Portrait of Marisol by Harry Mattison, 1976. © Harry Mattison. Courtesy of Bill Katz.
From the 1970s onwards, Marisol increasingly examined social issues in her work, depicting politicians, artists, cultural leaders, and herself, as well as imagery from popular culture and advertisements across various disciplines. Her use of wood took a drastic shift as her boxy shapes and rough surfaces gave way to highly varnished figures, as well as fish inspired by her months spent learning to scuba dive in Tahiti at the end of 1969 and subsequent years filming and photographing underwater. “She certainly wanted a break from the art world, but she was also increasingly opposed to violence and war. She found solace in the beauty of the ocean and the interconnectedness of different species,” said Desmarais.
Though they were panned at the time of their debut in 1973 at Sidney Janis Gallery, the curvilinear, glossy sculptures are some of the most exciting in the exhibition. So shiny they look wet, these freestanding sculptures feature larger-than-life fish, including needlefish, zebrasoma, and parrotfish, as well as notoriously aggressive species like barracudas, all bearing human faces with distorted expressions.
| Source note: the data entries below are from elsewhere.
| Compound | Space group | Functional | Wavenumber of the highest-lying longitudinal polar phonon [1/cm] |
|---|---|---|---|
| Ba4Th3O10 | Pbca | ML-r²SCAN | 604 |
| BaAg₂O₄ (barium silver oxide) | I4₁/a, #88 | ML-r²SCAN | 612 |
| BaYAgO₃ (barium yttrium silver oxide) | Cmcm, #63 | ML-r²SCAN | 607 |
| NH₄LiBeF₄ | Pna2₁, #33 | ML-r²SCAN | 3575 |
| CoZn₂Sb₂O₈ | P4̄m2, #115 | ML-r2SCAN+U and HSE06 | 747 |
| Zn₂Mn₃VO₈ (zinc manganese vanadium oxide) | C2/m, #12 | ML-r2SCAN+U and HSE06 | 710 |
| Cd(HSO4)2 | P21/c | ML-r²SCAN | 3322 |
| Rb₃GdP₂O₈ | P2₁/m, #11 | ML-r2SCAN and HSE06 | 1149 |
| Ag₃SbSe₂S₂ | C2, #5 | ML-r2SCAN and r2SCAN+rVV10 | 359 |
| Sn₂AlScSr₂Se₇ | Cmc2₁, #36 | ML-r2SCAN and r2SCAN+rVV10 | 401 |
| AgAcSrSe₂S | Cmcm, #63 | ML-r2SCAN+rVV10 and r2SCAN | 256 |
| ZnCoGaO₄ (zinc cobalt gallium oxide) | R3, #146 | ML-r2SCAN+U and HSE06 | 720 |
| AlCrS₂ (aluminum chromium sulfide) | P321, #150 | ML-r2SCAN+rVV10 and r2SCAN | 447 |
| Y₃La₆Te₃Se₃O₈ | P1̄, #2 | ML-r2SCAN+rVV10 and r2SCAN | 603 |
| Zr₂As₂O₉ | Cmcm, #63 | ML-r²SCAN | 1027 |
| Rb₂Pd₃Se₄ (rubidium palladium selenide) | Fddd, #70 | ML-r2SCAN+rVV10 and r2SCAN | 248 |
| HgBeSe₂ (mercury beryllium selenide) | P2/c, #13 | ML-r2SCAN and r2SCAN+rVV10 | 543 |
| CoSi₂O₁₀P₂ | P2₁/c, #14 | ML-r2SCAN+U and HSE06 | 1342 |
| Ga₈Li₇Na₁₆RbAs₁₆ | Cmce, #64 | ML-r²SCAN | 379 |
| Ni₂SnF₈ (nickel tin fluoride) | I222, #23 | ML-r2SCAN and HSE06 | 640 |
| ordered Cd₀.₂₅Zn₀.₇₅Te | P4̄3m, #215 | ML-r2SCAN and r2SCAN+rVV10 | 198 |
| BaCuAcO₃ (barium copper actinium oxide) | Cmcm, #63 | ML-r²SCAN | 654 |
| Sr₃PtPdO₆ (strontium platinum palladium oxide) | R3̄c, #167 | ML-r²SCAN | 624 |
| Na2PtS2 | Immm | ML-r2SCAN and r2SCAN+rVV10 | 350 |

Further blurring the human-animal divide, Marisol gave a sculpture of a diver the face of a fish in The Fisherman (1973). In her choice of fish whose names had been used for Navy vessels and that were shaped like missiles, Marisol drew attention to the fraught international circumstances during the Cold War and the militarization of the oceans.
Marisol, installation view of “Marisol: A Retrospective” at the Montreal Museum of Fine Arts. © Estate of Marisol / Artists Rights Society (ARS), New York. Photo by Denis Farley. Courtesy of MMFA.
The aquatic work is both beautiful and devastating, created in the early years of the environmental movement in the U.S. (the first Earth Day took place in 1970, and the Environmental Protection Agency was established later that year). “For the little that she spoke, Marisol did express that she felt a connection with animals,” said Chaffee. “One of the reasons she stopped diving in the late 1970s is that she saw the die-off of coral reefs and this was too much to witness.”
After employing this high-gloss treatment of wood for her ocean series, Marisol returned to roughly carved surfaces in sculptures, plaster-cast masks, and drawings over the next few decades. The exhibition surveys the artist’s long career, including drawings created in her last years as her memory declined. Thoughtfully curated to provide thorough context for the artist’s personal life and broader global concerns, “Marisol: A Retrospective” goes to great lengths to honor her overlooked work.
“To me, this exhibition is a testament to what museums can do for artists,” said Chaffee. “It’s significant that Marisol decided to bequeath her estate to the Buffalo AKG instead of forming a foundation, for example. By giving us the opportunity to catalog her work so deeply and research her life so intimately over the last several years, she’s allowed us to demonstrate the power of museums.”